BREAKING NEWS

Kobani air strikes seen more accurate, Kurds give coordinates

US-led air strikes killed at least 32 Islamic State fighters in direct hits in Kobani this week because of closer coordination with Kurdish forces on the ground, a monitoring group said, after bombing of the Syrian town intensified.
Kurdish officials said the main Kurdish armed group, the YPG, was giving the coordinates of Islamic State fighters in Kobani to the US-led alliance that is bombing the group in both Iraq and Syria.
"The senior people in YPG tell the coalition the location of ISIL targets and they hit accordingly," Polat Can, a YPG spokesman, told Reuters, using an acronym for Islamic State.
"Some of them (ISIL) have withdrawn, but they regroup and return. But because the air strikes are working in coordination, they hit their targets well," he said.

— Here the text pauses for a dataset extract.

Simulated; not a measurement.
{"formula": "K3In4Br8", "space_group": "C2/m", "property": "electric field gradients and quadrupole couplings", "method": {"name": "r²SCAN+rVV10", "program": "dft", "known_error": "In our tests on 74 crystals, none a known magnet or with a U, 83 quadrupole couplings lay typically 10% from the measured ones, but small ones can be far off, and in four salts with nearly degenerate d orbitals Fe's Mössbauer splittings were mostly 1.6 to 3 times too large."}, "notes": ["The gradients are for atoms at rest. Vzz is the tensor's principal value of largest size. A coupling is the size of eQVzz/h, for the isotope's tabulated quadrupole moment Q (Stone, IAEA, INDC(NDS)-0833, 2021). A site's number counts its element's sites in the structure's order.", "Spin–orbit coupling is left out, which can move the gradients at and beside In. In our tests it moved some heavy elements' by next to nothing, and Bi's in Bi₂Se₃ by over half.", "The gradients are those of the magnetic state, whose order, uneven filling of the orbitals or slight distortion can give a site a gradient or an asymmetry that the structure's symmetry forbids. Where it makes a site's atoms differ, the largest is given. An NQR line leaves out the hyperfine field of that order, which would split it.", "The remaining notes are on the crystal's structure and ground state.", "r²SCAN+rVV10 can choose the wrong magnetic order, or give one to a crystal that really has none."], "caution": "Some of these results are doubtful; see the notes after them.", "values": {"sites": {"K1": {"Vzz_1e21_V_per_m2": 0.72, "asymmetry": 0.58, "isotope": "39K", "quadrupole_coupling_size_MHz": 1.05, "highest_NQR_line_MHz": 0.556}, "K2": {"Vzz_1e21_V_per_m2": 0.66, "asymmetry": 0.75, "isotope": "39K", "quadrupole_coupling_size_MHz": 0.958, "highest_NQR_line_MHz": 0.522}, "In1": {"Vzz_1e21_V_per_m2": 1.66, "asymmetry": 0.58, "isotope": "115In", "quadrupole_coupling_size_MHz": 31.0, "highest_NQR_line_MHz": 5.02}, "In2": {"Vzz_1e21_V_per_m2": -0.65, "asymmetry": 0.36, "isotope": "115In", "quadrupole_coupling_size_MHz": 12.2, "highest_NQR_line_MHz": 2.01}, "In3": {"Vzz_1e21_V_per_m2": 2.0, "asymmetry": 0.25, "isotope": "115In", "quadrupole_coupling_size_MHz": 37.4, "highest_NQR_line_MHz": 6.2}, "Br1": {"Vzz_1e21_V_per_m2": 4.83, "asymmetry": 0.75, "Vzz_axis": "along a (towards a neighbouring In)", "isotope": "79Br", "quadrupole_coupling_size_MHz": 36.0, "highest_NQR_line_MHz": 19.6}, "Br2": {"Vzz_1e21_V_per_m2": 9.2, "asymmetry": 0.93, "Vzz_axis": "along b (towards a neighbouring In)", "isotope": "79Br", "quadrupole_coupling_size_MHz": 68.6, "highest_NQR_line_MHz": 39.0}, "Br3": {"Vzz_1e21_V_per_m2": 11.3, "asymmetry": 0.33, "Vzz_axis": "along a (towards a neighbouring In)", "isotope": "79Br", "quadrupole_coupling_size_MHz": 84.3, "highest_NQR_line_MHz": 42.9}, "Br4": {"Vzz_1e21_V_per_m2": 8.02, "asymmetry": 0.61, "Vzz_axis": "towards a neighbouring In", "isotope": "79Br", "quadrupole_coupling_size_MHz": 59.8, "highest_NQR_line_MHz": 31.7}}}, "structure": {"cell": {"a": 13.023, "b": 13.034, "c": 9.199, "beta": 134.88}, "sites": [["K", "2a", 0, 0, 0], ["K", "4f", 0.25, 0.25, 0.5], ["In", "2b", 0, 0.5, 0], ["In", "2c", 0, 0, 0.5], ["In", "4e", 0.25, 0.25, 0], ["Br", "4g", 0, 0.2479, 0], ["Br", "4h", 0, 0.2257, 0.5], ["Br", "4i", 0.2238, 0, 0.4978], ["Br", "4i", 0.2239, 0, 0.9514]], "relaxed_in": "r²SCAN+rVV10", "starting_structure": "a calculated one from the Alexandria database"}, "ground_state": {"method": "r²SCAN+rVV10", "program": "dft", "energy_above_hull_meV_per_atom": 91, "magnetic_order": "antiferromagnetic"}, "notes_on_the_results": {"notes": ["By Löwdin's projections, Br2's p orbital along the axis of Vzz holds 1.76 electrons, and the two across it 1.85 each on average; Br3's p orbital along the axis of Vzz holds 1.76 electrons, and the two across it 1.89 each on average; Br4's p orbital along the axis of Vzz holds 1.76 electrons, and the two across it 1.82 each on average. These counts move charge from anions to cations, so they compare only between sites with like neighbours, and to about 0.03 electron. In our tests an imbalance of under 0.2 electron followed the gradient poorly.", "Where the asymmetry is near 1, Vzz's sign and axis say little.", "The remaining notes are on the crystal's structure and ground state.", "In r²SCAN+rVV10, a gap as narrow as this crystal's is often half the real one, or less."]}, "run_times": {"this_property": ["r²SCAN+rVV10 single point with electric field gradients (30 atoms, 32 k-points, spin-polarised): 68 s on 16 vCPUs (Intel Xeon).", "r²SCAN+rVV10 single point (30 atoms, 32 k-points, spin-polarised): 36 s on 16 vCPUs (AMD EPYC).", "Together these used 28 vCPU-minutes."]}}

The Kurdish YPG have been struggling to defend Kobani, also known as Ayn al-Arab, from better armed Islamic State fighters who have used tanks, artillery and suicide truck bombs in a month-long offensive against the town at the Turkish border.
Islamic State has taken control of much of eastern and southern Kobani but has not made much progress this week. The Kurdish forces say they have taken back areas on the west of the town.
Islamic State, an al-Qaida offshoot, has seized large areas of Iraq and Syria in an effort to reshape the Middle East according to its hardline vision of Islam.
The U.S. military said the coalition conducted 21 attacks on the militants near Kobani on Monday and Tuesday and appeared to have slowed Islamic State advances there, but cautioned the situation remained fluid.